2011 In Review -- Part 2: Dresses

Moving right along with the "what I sewed in 2011" theme, next up is dresses.  It's funny, I started the last post feeling like I had sewn piles and piles of skirts last year, when in fact I only finished four.  On the other hand, I felt like I didn't spend much time on dresses last year, but when I started looking through my closet and the photos I took in the last 12 months, I realized I actually finished three dresses in 2011, and heavily modified one purchased dress.

Part of the disconnect there is that for years, I sewed mostly costumes and gowns.  I always ended the year with a gown/cocktail dress for the semi-formal Christmas party MB's office throws every year (for instance: 2008, 2009).  But this year, his office changed plans for the party and ended up making it casual (I wore the blue satin skirt from the last post), so my sketch for the gown I wanted to make this year has gone unmade.  Without that bookend to my year, it felt like I didn't do all that much dressmaking.

The other part of it is that while I did sew or modify four day dresses in 2011, as of now only one of them is in rotation in my closet.  But I'll explain that as I get to each dress.

The first dress I sewed in 2011 was actually part of my fall 2010 sewing list that I didn't quite get to before the end of the year.  I'd wanted a 1960s-ish wiggle dress for awhile, something that looked like wool without the itchiness that would necessitate a lining and add bulk.  When I found a synthetic brushed flannel in this awesome gray-brown, the whole project came together.

I started with a muslin pattern I made years ago (possibly originally based on McCall's 5232? honestly can't remember now) of a princess line dress that I know fits me -- and with my 28J bra size, getting a princess seamed dress to fit smoothly is no easy feat.  I folded the full skirt of the muslin in from the hipline downwards, since I knew I wanted it fitted, and then fiddled with the seams to get the fit right once I could try it on.

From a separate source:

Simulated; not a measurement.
{"fragment": "CoH(PF3)3", "formula": "CoP3HF9", "face": "CoSi₂(111)", "about": "Part of a network of reactions for the thermal atomic layer deposition of CoSi2 on itself. The slab was cut from the crystal at rev-vdW-DF2's lattice (a = 5.349 Å), and is 10.7 Å thick, with its lowest 50% of atoms held and Si outermost. In rev-vdW-DF2 it had the lowest surface energy of 18 endings of 9 low-index faces that aren't polar, each in its smallest cell, at chemical potentials midway between those of the film's equilibria with its two neighbouring solids. In rev-vdW-DF2's tests of this slab with Cl, CO and an adatom, a finer k-mesh than the energies' moved an energy of adsorption by up to 0.02 eV (1.6%), a wider cell (where the site was the same) by 0.01 eV (1.2%), and more held layers by 0.09 eV (7.5%), where the percentages are of those energies' mean size.", "method": "Plane-wave PAW DFT. rev-vdW-DF2 made the structures and vibrations, from starts that learned potentials proposed, and r²SCAN+rVV10, optB88-vdW and RPBE are single points on those structures. optB88-vdW is close kin to rev-vdW-DF2, so their agreement shows little, and RPBE has no dispersion, so it binds large fragments too weakly. A star marks what is adsorbed. Each fragment is alone in its cell on a clean face, where a film that grows is crowded and rough. Energies are electronic, with no zero-point energy unless they say so. The slab is Co48Si96, with its lowest 72 atoms held, in a cell of 1.49 nm² by 27.5 Å, with a dipole correction. Its k-mesh is 2×2 shifted for structures and 3×3 shifted for energies, which are extrapolated from a Gaussian smearing of 0.2 eV. Each energy had a search for lower electronic states. rev-vdW-DF2's also tested for a magnet, and the other methods have spin only where it found one. Free molecules and solids were relaxed in rev-vdW-DF2 too, in cells and meshes of their own, and each method has one cutoff for them and the slab. Atoms count as bonded within 1.22 times the sum of their covalent radii plus 0.1 Å, and hollows of different stacking aren't told apart.", "search": "The learned potential PET-MAD relaxed 112 starts, which were made by docking it at random sites. It then tried 96 changes to the lowest. Another learned potential relaxed 144 more starts. DFT relaxed 4 of the proposed structures.", "known_errors": ["Against 9 binding energies of H, O and small molecules on Ru, Rh and Ir, derived from measurements, the mean absolute error was 0.33 eV (29% of the mean size) in rev-vdW-DF2, 0.49 (43%) in r²SCAN+rVV10, 0.33 (29%) in optB88-vdW and 0.29 (25%) in RPBE. In rev-vdW-DF2, all of them were too strong. RPBE's error is mostly that of NH₃ and two alkanes, which it binds too weakly or not at all. In rev-vdW-DF2, 7 differences between them of over 0.2 eV (0.61 on average) were 25% off, and 100% had the right sign. So rev-vdW-DF2 missed our pass mark (0.2 eV and 25%, with differences under 50% off and 85% right in sign). Trends between faces are barely tested. No measured case had a halogen, a precursor or a large ligand, or was on Mo or a compound.", "In all 26 whole reactions that were checked against tabulated enthalpies (of metal halides, carbonyls and RuO₄), all four methods put the way from the gaseous precursor to the film too far uphill, by a mean 1.6 to 1.9 eV a molecule (47% to 57% of the mean size). Their spread doesn't show this error, and how it's shared among the steps is unknown.", "A random 75 early fragments were searched again, about three times as hard and from another seed. In rev-vdW-DF2 that found a state over 0.1 eV lower (3% of a mean formation energy) in 6 of them, by at most 0.8 eV. The larger ones among them had had about 50 to 65 starts on PET-MAD, where later ones have 112."], "first_starts_that_became_something_else_on_PET-MAD": {"CoH(PF2)(PF3)2* + F*": 27, "CoH(PF2)2(PF3)* + 2 F*": 9, "CoH(PF)(PF3)2* + 2 F*": 8, "CoH(PF2)3* + 3 F*": 3, "others": 13}, "formation_energy_eV": {"reaction": "Co(solid) + 9 HF(g) + 3 PH3(g) → CoH(PF3)3* + 8.5 H2(g)", "rev-vdW-DF2": -7.02, "r²SCAN+rVV10": -7.67, "optB88-vdW": -7.47, "RPBE": -4.16, "range": "3.51 eV, 53% of their mean size (0.65 eV without RPBE)", "signs": "agree"}, "in_rev-vdW-DF2": {"bonded": "Co to 1 Co and 2 Si; H to 1 Co", "bonds_to_the_slab_Å": {"Co1–Si(s)": [2.58, 2.6], "Co1–Co(s)": [2.64], "H14–Co(s)": [1.7]}, "own_bonds_Å": {"Co1–P3": 2.1, "F2–P3": 1.58, "P3–F4": 1.58, "P3–F5": 1.58, "Co1–P7": 2.1, "F6–P7": 1.58, "P7–F8": 1.58, "P7–F9": 1.58, "Co1–P11": 2.1, "F10–P11": 1.58, "P11–F12": 1.59, "P11–F13": 1.58, "Co1–H14": 1.65}, "bader_charge_e": -0.39, "bader_charges_e": {"Co1": -0.0, "F2": -0.79, "P3": 2.35, "F4": -0.8, "F5": -0.81, "F6": -0.79, "P7": 2.35, "F8": -0.8, "F9": -0.81, "F10": -0.81, "P11": 2.33, "F12": -0.79, "F13": -0.81}, "work_function_eV": {"clean": 5.15, "with_it": 5.33}, "d_band_centre_of_the_bonded_atoms_when_clean_eV": -1.25, "largest_move_of_a_slab_atom_Å": 0.19, "wavenumbers_cm-1": "17 24 38 39 44 48 68 78 80 83 93 129 172 187 197 206 207 210 297 310 323 335 339 356 363 375 377 482 483 494 574 787 790 799 807 812 815 824 827 863 1084 1167", "structure_Å": "Co1 0.00 0.00 1.94; F2 -1.06 1.39 4.58; P3 -0.81 1.61 3.03; F4 -0.02 2.97 3.17; F5 -2.23 2.19 2.67; F6 -1.07 -1.39 4.58; P7 -0.80 -1.61 3.04; F8 -0.01 -2.97 3.18; F9 -2.22 -2.20 2.67; F10 2.89 1.21 2.81; P11 1.87 0.01 2.89; F12 1.74 -0.01 4.47; F13 2.92 -1.18 2.80; H14 -1.34 -0.01 0.99; Co(s) -0.72 -0.01 -0.60; Si(s) 0.50 -1.80 0.15; Si(s) 0.50 1.79 0.15"}, "run_times": ["a search for a fragment's poses with the learned potential PET-MAD (158 atoms): 1,597 s on 16 vCPUs (AMD EPYC).", "relaxations with a learned potential, and not DFT (158 atoms): 39 s on one shared H100.", "rev-vdW-DF2 relaxation of a slab, 5 runs (144 to 158 atoms): 66 to 854 s each on 16 vCPUs (AMD EPYC, Intel Xeon).", "rev-vdW-DF2 single point on a slab, with a search for lower electronic states, 3 runs (144 to 158 atoms): 46 to 663 s each on 16 vCPUs (AMD EPYC).", "r²SCAN+rVV10 single point on a slab, with a search for lower electronic states, 2 runs (144 to 158 atoms): 345 to 595 s each on 16 vCPUs (AMD EPYC, Intel Xeon).", "optB88-vdW single point on a slab, with a search for lower electronic states, 2 runs (144 to 158 atoms): 103 to 118 s each on 16 vCPUs (AMD EPYC).", "RPBE single point on a slab, with a search for lower electronic states, 2 runs (144 to 158 atoms): 107 to 167 s each on 16 vCPUs (AMD EPYC, Intel Xeon).", "rev-vdW-DF2 force constants of an adsorbate by finite differences in the DFT code, 3 runs (158 atoms): 751 to 1,573 s each on 16 vCPUs (AMD EPYC, Intel Xeon)."]}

Once I had the fit perfected -- tight and wiggly and very Joany -- I added a band of the same fabric to the underbust.  I found some buttons that matched the fabric beautifully and played around with the placement (since they're non-functional) until I found the most flattering location.  I put a looooong invisible zipper at center back, quite nearly the whole length of the dress, so that it would open up enough to easily get into and out of.  I also played with the hem length quite a bit, eventually going with a couple of inches above my knees, a bit shorter than I usually do, but it felt like it worked for this dress.  I experimented with a few inches below the knee too, but it ended up looking too much like a costume rather than like a nod to the 60s.

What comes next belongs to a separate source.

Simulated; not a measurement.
{"formula": "La3InO6", "space_group": "Cmc2_1", "property": "point defect", "of": {"defect": "interstitial H"}, "method": {"name": "HSE06 supercell at one k-point, with the atoms held where r²SCAN left them after a search in PBEsol, and corrected for its size", "program": "VASP 6.6.1, with our DFT code for the band gap and the permittivities, and pydefect 0.10.1 for the correction", "known_error": "Hydrogen's levels were 0.09 eV from measured ones on average in eight semiconductors, though in wide gaps it came out deep where a shallow state is also seen."}, "notes": ["Charges from +1 to −1 were calculated, in a supercell of 60 atoms whose images lie 9.6 Å apart. There, at one mean-value k-point, away from Γ, VASP relaxed eleven defect structures with PBEsol, and then, with r²SCAN, the best at each charge that the defect held. A relaxation stops, often at its first step in the second functional, once it is predicted to gain under 4 meV more in the first or 8 meV in the second, and that gain is counted. One that runs out of steps may have up to 50 meV left. The size correction (after Kumagai and Oba) uses a static permittivity of 17.3 to 18.4 by axis.", "Only its likeliest places were calculated, so a lower one may have been missed. Only the nearest neighbours are listed, so longer bonds may be left out.", "The remaining notes are on the crystal's structure and ground state.", "The gap in r²SCAN is typically 20 to 30% too narrow, by our tests."], "caution": "Some of these results are doubtful; see the notes after them.", "structure": {"cell": {"a": 9.466, "b": 11.902, "c": 5.842}, "sites": [["La", "4a", 0, 0.1034, 0], ["La", "8b", 0.1958, 0.3934, 0.0432], ["In", "4a", 0, 0.314, 0.5678], ["O", "4a", 0, 0.2823, 0.2256], ["O", "4a", 0, 0.4681, 0.734], ["O", "8b", 0.1594, 0.0135, 0.2732], ["O", "8b", 0.1595, 0.2365, 0.7569]], "relaxed_in": "r²SCAN", "starting_structure": "a calculated one from the Alexandria database"}, "values": {"host_band_gap_eV": 4.28, "stable_charges": [1, -1], "transition_levels": [{"charges": "+1/-1", "above_valence_band_eV": 3.31, "below_conduction_band_eV": 0.96}]}, "ground_state": {"method": "r²SCAN", "program": "our DFT code", "energy_above_hull_meV_per_atom": 29, "magnetic_order": "none"}, "notes_on_the_results": {"notes": ["VASP then ran HSE06 on four of the defect's structures and on the perfect cell, with the atoms held. Those are the states that were stable in r²SCAN or might become so, and the hybrid hasn't tested any other charge. The valence-band top is the perfect cell's highest level, moved by r²SCAN's step from its k-point to the true top, and the gap of 4.3 eV is HSE06's by our DFT code.", "As the Fermi level rises through the gap, the defect's charge goes from +1 to −1. (+1/−1) lies 3.31 eV above the valence-band top and 0.96 eV below the conduction-band bottom. It takes more than one electron at once (negative U), and there the charge 0 lies 0.70 eV higher.", "Counting from the valence-band top, the study from r²SCAN's energies, in the same gap, has (+1/−1) at 3.15 eV.", "At a charge of +1, it has 2 O at 1.17 to 1.25 Å. At a charge of −1, it has 1 In at 1.83 Å and 2 La at 2.39 to 2.45 Å.", "HSE06 often makes so wide a gap too narrow, by a few tenths of an eV or, in the widest, by over 2 eV, so levels may lie further from one edge or both than is given, and one just inside the true gap may be missed."]}, "run_times": {"this_property": ["Our DFT code, r²SCAN single point (20 atoms, 32 k-points): 20 s on 4 vCPUs (Intel Xeon Platinum 8488C).", "Our DFT code, HSE06 single point with band energies (20 atoms, 16 k-points, bands at 2 k-points): 47 s on 16 vCPUs (AMD EPYC 9R45).", "Our DFT code, r²SCAN single point with band energies (20 atoms, 54 k-points, bands at 4 k-points): 64 s on 4 vCPUs (AMD EPYC 7R43).", "Our DFT code, r²SCAN DFPT Γ-point phonons, permittivity and Born charges with their ground state (20 atoms, 32 k-points, further k-points of its own for the field's response): 1.7 min on 16 vCPUs (AMD EPYC).", "pydefect, finite-size charge corrections, 21 runs: 2 to 5 s each on 4 vCPUs, summing to 70 s.", "Its runs, timed or not, include those on the perfect crystal, and the semilocal search for the defect's structures."]}}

I unfortunately didn't have a single real photo of this dress on me, nor do I have a dressform to photograph it on (but that's a topic I'll get to in the next few weeks here), so I figured out the timer on my camera and took a couple of shots in front of my front door (one of the few bits of blank wall in my house with a flat surface nearby; I have a feeling we're going to get to know this bit of wall real well on this blog, lol).  You guys will have to forgive my photography and photo-editing skills, just as a general rule.

I love the way this dress looks on me.  I feel like I stepped out of MadMen, but the length still makes it feel modern.  I wore it a lot in the first half of the year, but as with so many other things, my hip joints decided that wiggle dresses are right out, and I had to retire this dress from daily wear.  I'm holding on to it in the hopes that my hip joints will be able to handle this sort of fitted dress again someday, but for now it languishes at the back of my closet.  On the bright side, knowing that I could no longer wear this without pain helped quite a lot when I set out to make the houndstooth pencil skirt mentioned in the last post.

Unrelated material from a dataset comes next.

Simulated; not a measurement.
{"formula": "CoNiCuGe", "space_group": "F-43m", "property": "relaxed structure and formation energy", "method": {"name": "r²SCAN", "program": "dft", "known_error": "On magnetic metals in our tests, it missed measured formation enthalpies by 0.08 eV per atom and volumes by 2% on average. Its competing phases and elements may have used any of our builds. Put on one zero, their energies agreed within 0.13 meV per atom in nine of ten, but about one magnetic run in fifty ended in another state."}, "notes": ["A learned potential took the relaxation's first steps, and DFT finished it. No distortion of lower symmetry was looked for, except any that an order of spins or orbitals brings, so the crystal may be unstable against one.", "The hull is built from a list of measured and predicted phases of these elements, in the same method. Most of those were relaxed by a learned potential and then loosely by DFT, which in a few left the potential's cell as it was.", "In our tests the cohesive energies of 22 transition metals missed by 0.4 eV per atom on average, and a compound carries its elements' errors in proportion.", "The states at the Fermi level are averaged over about 0.1 eV.", "Our list of phases has no other structure of this formula, so none was compared.", "r²SCAN puts the magnetic metals Cr, Fe and Co too low in energy beside many of their compounds, so one that has been made can seem unstable, most of all where that element is among its competing phases. In our tests, the formation energies of CoSb, Co₂P, Zr₂Co, HfCo₂, FeGe, FeSi and Cr₃Si lay about 0.1 to 0.2 eV per atom above measured ones, but those of Pt's alloys with Cr or Fe (CrPt₃, FePt, FePt₃ and Fe₃Pt) lay about as far below.", "r²SCAN can give a metal moments that are too large, or that the real one lacks, and can choose the wrong order."], "values": {"formation_energy_eV_per_atom": -0.081, "energy_above_hull_meV_per_atom": 50, "cohesive_energy_eV_per_atom": 4.37, "band_gap_eV": 0.0, "states_at_fermi_level_per_eV_per_atom": 0.32, "unenhanced_sommerfeld_coefficient_mJ_per_K2_per_mol_of_atoms": 0.74, "density_g_per_cm3": 9.2, "volume_Å3_per_atom": 11.45, "magnetic_order": "antiferromagnetic", "kind_of_order_is_decided_in_this_method": true, "net_moment_μB_per_formula_unit": 0.0, "dimensions_of_bonding": 3, "is_polar": false, "nearest_neighbours_Å": {"Co–Cu": 2.46, "Co–Ge": 2.46, "Ni–Cu": 2.46}, "neighbours": {"Co": "4 Cu at 2.46 Å, 4 Ge at 2.46 Å and 6 Ni at 2.84 Å", "Ni": "4 Cu at 2.46 Å, 4 Ge at 2.46 Å and 6 Co at 2.84 Å", "Cu": "4 Ni at 2.46 Å, 4 Co at 2.46 Å and 6 Ge at 2.84 Å", "Ge": "4 Co at 2.46 Å, 4 Ni at 2.46 Å and 6 Cu at 2.84 Å"}, "lowest_mixture_of_other_formulas": [{"formula": "NiGe", "space_group": "Pnma", "share_of_atoms": 0.5, "formation_energy_eV_per_atom": -0.263, "structure_is_from": "the Materials Project"}, {"formula": "Co", "share_of_atoms": 0.25}, {"formula": "Cu", "share_of_atoms": 0.25}], "energy_above_that_mixture_meV_per_atom": 50}, "structure": {"cell": {"a": 5.679}, "sites": [["Co", "4a", 0, 0, 0], ["Ni", "4b", 0.5, 0.5, 0.5], ["Cu", "4c", 0.25, 0.25, 0.25], ["Ge", "4d", 0.75, 0.75, 0.75]], "relaxed_in": "r²SCAN", "before_relaxation": {"source": "a calculated one from the Open Quantum Materials Database", "space_group": "F-43m", "cell": {"a": 5.702}, "sites": [["Co", "4a", 0, 0, 0], ["Ni", "4b", 0.5, 0.5, 0.5], ["Cu", "4c", 0.25, 0.25, 0.25], ["Ge", "4d", 0.75, 0.75, 0.75]]}}, "notes_on_the_results": {"notes": ["The formation energy is relative to ferromagnetic fcc Co (lower in r²SCAN than its usual form), ferromagnetic fcc Ni, fcc Cu and diamond Ge."]}, "run_times": {"relaxation_and_ground_state": ["The learned potential PET-OMat, first guess at the structure, which DFT may not use (4 atoms): 6 s on 4 vCPUs (Intel Xeon).", "r²SCAN single point, 7 runs: from 5 s (4 atoms, 1,024 k-points, light settings) to 48 s (8 atoms, 864 k-points, spin-polarised) on 4 vCPUs (AMD EPYC), summing to 2.4 min.", "r²SCAN relaxation (4 atoms, 9×9×9 k-mesh, spin-polarised, 4 steps): 9 s on 4 vCPUs (AMD EPYC).", "r²SCAN relaxation (4 atoms, 17×17×17 k-mesh, spin-polarised, 4 steps): 10 s on 16 vCPUs (AMD EPYC).", "r²SCAN single point with band energies (8 atoms, 864 k-points, bands at 205 k-points, spin-polarised): 22 s on 16 vCPUs (AMD EPYC).", "Together these used 19 vCPU-minutes."]}}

The second dress I made in 2011 was another of my pre-Paris sewing projects.  I really liked the idea of a black jersey dress for travel, the sort of dress you can wad up and throw in your suitcase, then pull it out, give it a shake, throw it on with heels and some accessories and look amazing.  I looked around at pictures online of travel dresses to get a basic idea of shapes and styles, and then dove in without any other guidance.

I started with a black light-weight cotton-poly jersey, more silky than tshirty but still stretchy, that I found at JoAnn's.  It doesn't wrinkle at all, no matter what I do to it, so it's perfect for this sort of dress.  I cut it into a really basic tank dress shape to start out with, no closures, just pull over my head.  It was rather baggy to start out with, especially with just the side seams for shaping, so I added a strip of fabric at the underbust, which I turned into a drawstring casing.  I put a bit of ribbon through it so I could cinch in the underbust, then did a little shirring at the shoulders.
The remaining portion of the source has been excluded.